Getting People ‘off the Ledge’


But is the $700 billion package enough to halt the crisis? Here, the panelists seemed divided. Roth, of Stark Investments, suggested that the real significance of the bailout may lie less in the actual dollar amount than in the symbolic power of the U.S. government to reassure investors, who have now parked billions of dollars of cash in safe, low-interest accounts waiting for the market to hit bottom. He said that aggressive action by the Bush administration and by Congress “will get people off the ledge. There’s a tremendous amount of money sitting on the sidelines.” McCormick, in his opening speech, voiced a similar sentiment, noting that the $700 billion package that President Bush would sign that afternoon “sends a strong signal to markets around the world that the United States is serious about restoring confidence and stability to our financial system.”


On the other hand, the panelists also acknowledged that the global nature of the financial markets poses a risk that the crisis will spiral well beyond the control of the United States government — a worry that seemed confirmed immediately after the Wharton conference as banks in Europe faltered and as financial markets there and in Asia plunged at a faster rate than on Wall Street. “We are in a global slowdown,” said Antonelli, who suggested that the crisis has undermined financial experts who claimed there has been a “decoupling” of the American economies from Japan and Europe.


Indeed, the nature of the evolving financial crisis was such that the main topic of the Wharton conference — advice for investors in turbulent times — seemed somewhat buried in the mix at times. According to Duggan, the expert on investing in troubled companies, the scope and magnitude of the current downturn means there are excellent opportunities for bold investors. “This is the greatest list of distressed capital that we’ve seen in our lifetimes,” Duggan said.


Pressed to name specific sectors, he noted that retailers have been particularly hard-hit by the ongoing slowdown — including recent bankruptcy filings by well-known chains Linens ‘n Things and Steve & Barry’s — and are poised for a rebound once the economy starts turning around. He also cited U.S. automakers as another beaten-down cyclical industry that presents an investment opportunity, especially with the federal government offering a $25 billion aid package.

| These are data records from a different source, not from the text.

Computed values

## FeEuGe3 (I4mm, tetragonal)
HSE06 results
DOS within ~0.2 eV of EF: 0.355 states/eV per atom
spin polarization near the Fermi level: -8.77 %
maximum local spin moment: 6.896 Bohr magnetons

## B2 AlTi (Pm-3m, cubic)
AM05+SOC results
DOS within ~0.2 eV of EF: 1.194 states/eV per atom

## LaScCu2 (P4/mmm), on the lattice of LaScZn2
HSE06 results
DOS within ~0.2 eV of EF: 0.711 states/eV per atom
average Fermi velocity: 4.948 10⁵ m/s

## W4TiSc (F-43m, cubic)
PBEsol+SOC results
DOS within ~0.2 eV of EF: 0.711 states/eV per atom

## Au6PdMg (I4/mmm, tetragonal)
HSE06 results
DOS within ~0.2 eV of EF: 0.260 states/eV per atom

## W3Ta2Nb (Amm2, orthorhombic)
AM05 results
DOS within ~0.2 eV of EF: 0.709 states/eV per atom

## Al5MoSc2 (I4mm, tetragonal)
PBEsol results
DOS within ~0.2 eV of EF: 0.481 states/eV per atom

## C15 Co2Nb, ε_biax = +1% in the (001) plane
r2SCAN results
DOS within ~0.2 eV of EF: 1.502 states/eV per atom
energy difference ΔE with respect to the unstrained lattice: 3.281 meV atom⁻¹
mean in-plane stress σ∥ (positive = tensile): 4.017 GPa

## Zn4YCd (P6/mmm, hexagonal), in the unit cell of MgYZn4
MS2 results
DOS within ~0.2 eV of EF: 0.431 states/eV per atom

## Mo2VN3 (R32, rhombohedral)
WC results
DOS within ~0.2 eV of EF: 0.505 states/eV per atom

## Zn3Ni2Ti3 (P-62m, hexagonal), in the unit cell of Ti3Ni2Au3
r2SCAN+rVV10 results
DOS within ~0.2 eV of EF: 0.779 states/eV per atom

## W2N (R-3m, rhombohedral), at 8 gigapascals
LDA results
DOS within ~0.2 eV of EF: 0.524 states/eV per atom
average Fermi velocity: 4.254 10⁵ m/s

## CoZn3N (P4/mmm, tetragonal), -2% [001] uniaxial strain
LDA results
DOS within ~0.2 eV of EF: 0.496 states/eV per atom
spin polarization near the Fermi level: 0.35 %
maximum local spin moment: 0.199 Bohr magnetons

## ZrHfCSe (P-6m2, hexagonal), in the unit cell of HfZrCS
HSE06 results
DOS within ~0.2 eV of EF: 0.139 states/eV per atom

## ZrTaNb (I4mm), on the lattice of TiTaNb
r2SCAN-L results
DOS within ~0.2 eV of EF: 1.478 states/eV per atom
average Fermi velocity: 3.563 10⁵ m/s

## CuV3 (Cmmm, orthorhombic), at 5 gigapascals
HSE06 results
DOS within ~0.2 eV of EF: 0.628 states/eV per atom
average Fermi velocity: 4.429 10⁵ m/s

## CoMn (Pm-3m, cubic)
HSE06 results
DOS within ~0.2 eV of EF: 0.824 states/eV per atom
spin polarization near the Fermi level: -70.58 %
maximum local spin moment: 4.017 Bohr magnetons

## Al4CuSi (R-3m, rhombohedral)
OFR2 results
DOS within ~0.2 eV of EF: 0.293 states/eV per atom

## InAlCd4Sr2Si2 (C2, monoclinic), at 0.5 gigapascals
LDA results
DOS within ~0.2 eV of EF: 0.232 states/eV per atom

## CuIr (I41/amd, tetragonal), in the unit cell of IrRh
LAK results
DOS within ~0.2 eV of EF: 0.992 states/eV per atom
average Fermi velocity: 2.718 10⁵ m/s

## Au2TiHf (P4mm, tetragonal), -2.25% (001) biaxial strain, out-of-plane dimension fixed
r2SCAN+D3(BJ)-ATM results
DOS within ~0.2 eV of EF: 0.463 states/eV per atom
average Fermi velocity: 4.777 10⁵ m/s
energy difference ΔE with respect to the unstrained lattice: 20.84 meV atom⁻¹
mean in-plane stress σ∥ (positive = tensile): -8.722 GPa

## rock-salt HfN, -1.2% [111] uniaxial strain
r2SCAN results
DOS within ~0.2 eV of EF: 0.291 states/eV per atom
average Fermi velocity: 11.17 10⁵ m/s
energy difference ΔE with respect to the unstrained lattice: 1.868 meV atom⁻¹
axial stress under uniaxial loading (tensile positive): -4.238 GPa

## Pt2Nb (Immm, orthorhombic)
HSEsol results
DOS within ~0.2 eV of EF: 0.397 states/eV per atom
average Fermi velocity: 8.222 10⁵ m/s

## AlFeGe (P4/nmm, tetragonal)
MS-PBEl results
DOS within ~0.2 eV of EF: 0.530 states/eV per atom

## Sn2TiMg5 (C222, orthorhombic)
LDA results
DOS within ~0.2 eV of EF: 0.653 states/eV per atom
spin polarization near the Fermi level: -2.07 %
maximum local spin moment: 0.428 Bohr magnetons

## CuAuCaSr (Amm2, orthorhombic)
r2SCAN results
DOS within ~0.2 eV of EF: 0.540 states/eV per atom
average Fermi velocity: 4.970 10⁵ m/s
direction-averaged Drude plasma frequency: 4.263 eV
direction-averaged resistivity scaling figure of merit (ρ0λ): 16.46 10⁻¹⁶ Ω m²

## GaCuNiLa (R3m, rhombohedral), -3% [1-100] uniaxial strain
r2SCAN+rVV10 results
DOS within ~0.2 eV of EF: 0.689 states/eV per atom
average Fermi velocity: 4.059 10⁵ m/s
energy difference ΔE with respect to the unstrained lattice: 6.564 meV atom⁻¹
axial stress under uniaxial loading (tensile positive): -3.823 GPa

## Pd5Sn (C2/m), +1.5% biaxial strain in the (010) plane
AM05 results
DOS within ~0.2 eV of EF: 0.756 states/eV per atom

## AlSrSi (P4/nmm, tetragonal), in the unit cell of CaAlSi
rev-vdW-DF2 results
DOS within ~0.2 eV of EF: 0.700 states/eV per atom

## InAu2Ta2 (I4/mmm, tetragonal)
BEEF-vdW results
DOS within ~0.2 eV of EF: 0.842 states/eV per atom

## Sc3Pd2Al3Si (P-62m)
r2SCAN results
DOS within ~0.2 eV of EF: 0.373 states/eV per atom

## Sn3AuBa (I4mm, tetragonal)
PBEsol results
DOS within ~0.2 eV of EF: 0.265 states/eV per atom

First-principles data

With r2SCAN + spin-orbit coupling + Boltzmann transport with a constant relaxation time, we obtain for I (iodine) (Immm) (relaxed using the r2SCAN functional, a the shortest axis and c the longest) (remark: the same calculation in r2SCAN missed its lab check on Hall coefficients for a constant mean free path; without dispersion, so weakly bound layers or chains may lie too far apart; the lattice has imaginary phonons at 295 K in one or more functionals; a component's sign depends on the scattering that is assumed; so anisotropic that a polycrystal's value can lie far from the mean; numerically unsure, as it hardly conducts in one direction) an ordinary low-field Hall coefficient RH for B ∥ a at 295 K (negative for electrons) of 3.61 ×10⁻¹⁰ m³/C, a 295 K ordinary Hall coeff. (low field, B along b, − for electrons, + for holes) of -1.33 ×10⁻¹⁰ m³/C, a low-field ordinary RH (295 K, H ∥ c) of 0.739 ×10⁻¹⁰ m³/C and an ordinary ⟨RH⟩ (295 K, B → 0, orientation average) of 1.01 ×10⁻¹⁰ m³/C.
With HSE06, we obtain for N-decorated O vacancy near the interface of amorphous SiO2 on amorphous InGaZnO4 (interface model 2) (0.4 angstroms inside the SiO2 (amorphous) from interface 1) (remark: one site in one model; this method missed its lab check) an isotropic N-14 hyperfine coupling constant of the atom with the largest spin density, charge state 0 of 30.0 MHz.
Calculations on an O atom (bonded to 3 In; 3.42 Å from the defect) at an O vacancy holding one H (charge +1; as H on metal; the missing O was bonded to 3 In and 1 Zn; nearest metals Zn at 1.8 Å, In at 2.1 Å, In at 2.4 Å, In at 2.5 Å and Ga at 3.6 Å) in glassy InGaZnO4 with HSE06 on r2SCAN geometries (remark: such values missed their lab check; a learned potential made the glass) yield a ¹⁷O quadrupolar coupling constant C_Q of 5.05 MHz.
With a collision-limit estimate on ωB97M(2)//PBE0-D3(BJ), we obtain for the gas-phase reaction [LaPh3]2 → 2 LaPh3 (remark: not checked against measurements) an upper limit of log10 k∞ (k∞ in s⁻¹) at 200 °C of -10.4, an upper limit of log10 k∞ (k∞ in s⁻¹) at 300 °C of -4.6 and an upper limit of log10 k∞ (k∞ in s⁻¹) at 400 °C of -0.6.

a shorted MIM capacitor with a wurtzite AlN(0001) dielectric and W(110) electrodes (thickness 8 cation planes, bcc-W strained in plane to the ferroelectric, atomically sharp interfaces, monodomain) was studied in r²SCAN+rVV10 (remark: not checked against measurements), where its lowest eigenvalue of the in-plane strain tensor of the electrode matched to the film (tension positive) equals -1.7 % and its maximum principal strain of the electrode matched to the film (tensile positive) equals 0.4 %.
an MFM capacitor at V = 0 (film: Pca21 ZrO₂ (001), both electrodes: Mo (110)) (4 cation layers in the film, Mo (bcc, Im-3m) strained to the film's in-plane lattice, sharp-interface monodomain model, P defined with respect to cubic fluorite) was studied in r²SCAN+rVV10 (remark: not checked against measurements), where its lowest eigenvalue of the in-plane strain tensor of the electrode matched to the film (tension positive) equals 1.2 % and its maximum principal strain of the electrode matched to the film (tensile positive) equals 3.0 %.
Within r²SCAN+rVV10, a wurtzite-type Al₀.₆₇Sc₀.₃₃N(0001) capacitor with Ru-terminated RuAl(001) electrodes at zero bias (RuAl of CsCl structure type constrained to the film's in-plane cell, ordered alloy 8 cationic layers thick with minority cations along zigzag chains, one domain, sharp interfaces) (remark: not checked against measurements) is found to have a lowest eigenvalue of the in-plane strain tensor of the electrode matched to the film (tension positive) of -5.5 % and a maximum principal strain of the electrode matched to the film (tensile positive) of -1.3 %.
a shorted MIM capacitor with a wurtzite Al₀.₆₇Sc₀.₃₃N(0001) dielectric and Pt(111) electrodes (tFE = 12 cation layers, ordered alloy (minority-cation zigzag chains), Pt (fcc) strained to the FE, abrupt interfaces, single domain) was studied in r²SCAN+rVV10 (remark: not checked against measurements), where its lowest eigenvalue of the in-plane strain tensor of the electrode matched to the film (tension positive) equals 1.3 % and its maximum principal strain of the electrode matched to the film (tensile positive) equals 1.8 %.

Understandably, the investment experts were less bullish about the financial sector. Several noted that while two leading Wall Street firms, Goldman Sachs and Morgan Stanley, have survived the turmoil as stand-alone companies, the recent move to reclassify them as traditional bank holding companies will limit their ability to make high-risk, high-yield investments. That, in turn, will reduce their ability to post the massive profits that investment houses were reporting earlier in the decade.


Touching on a subject that held great interest for the many Wharton students in the audience, the panelists also acknowledged that while the massive layoffs on Wall Street have crimped traditional job openings for MBA recipients, the radical changes in the financial markets should create different types of career options in smaller new firms, with a premium on research skills. Several noted that they had launched their own careers in finance during the late 1970s and early 1980s, during the last severe downturn. Said Roth: “There are going to be plenty of opportunities in startups.”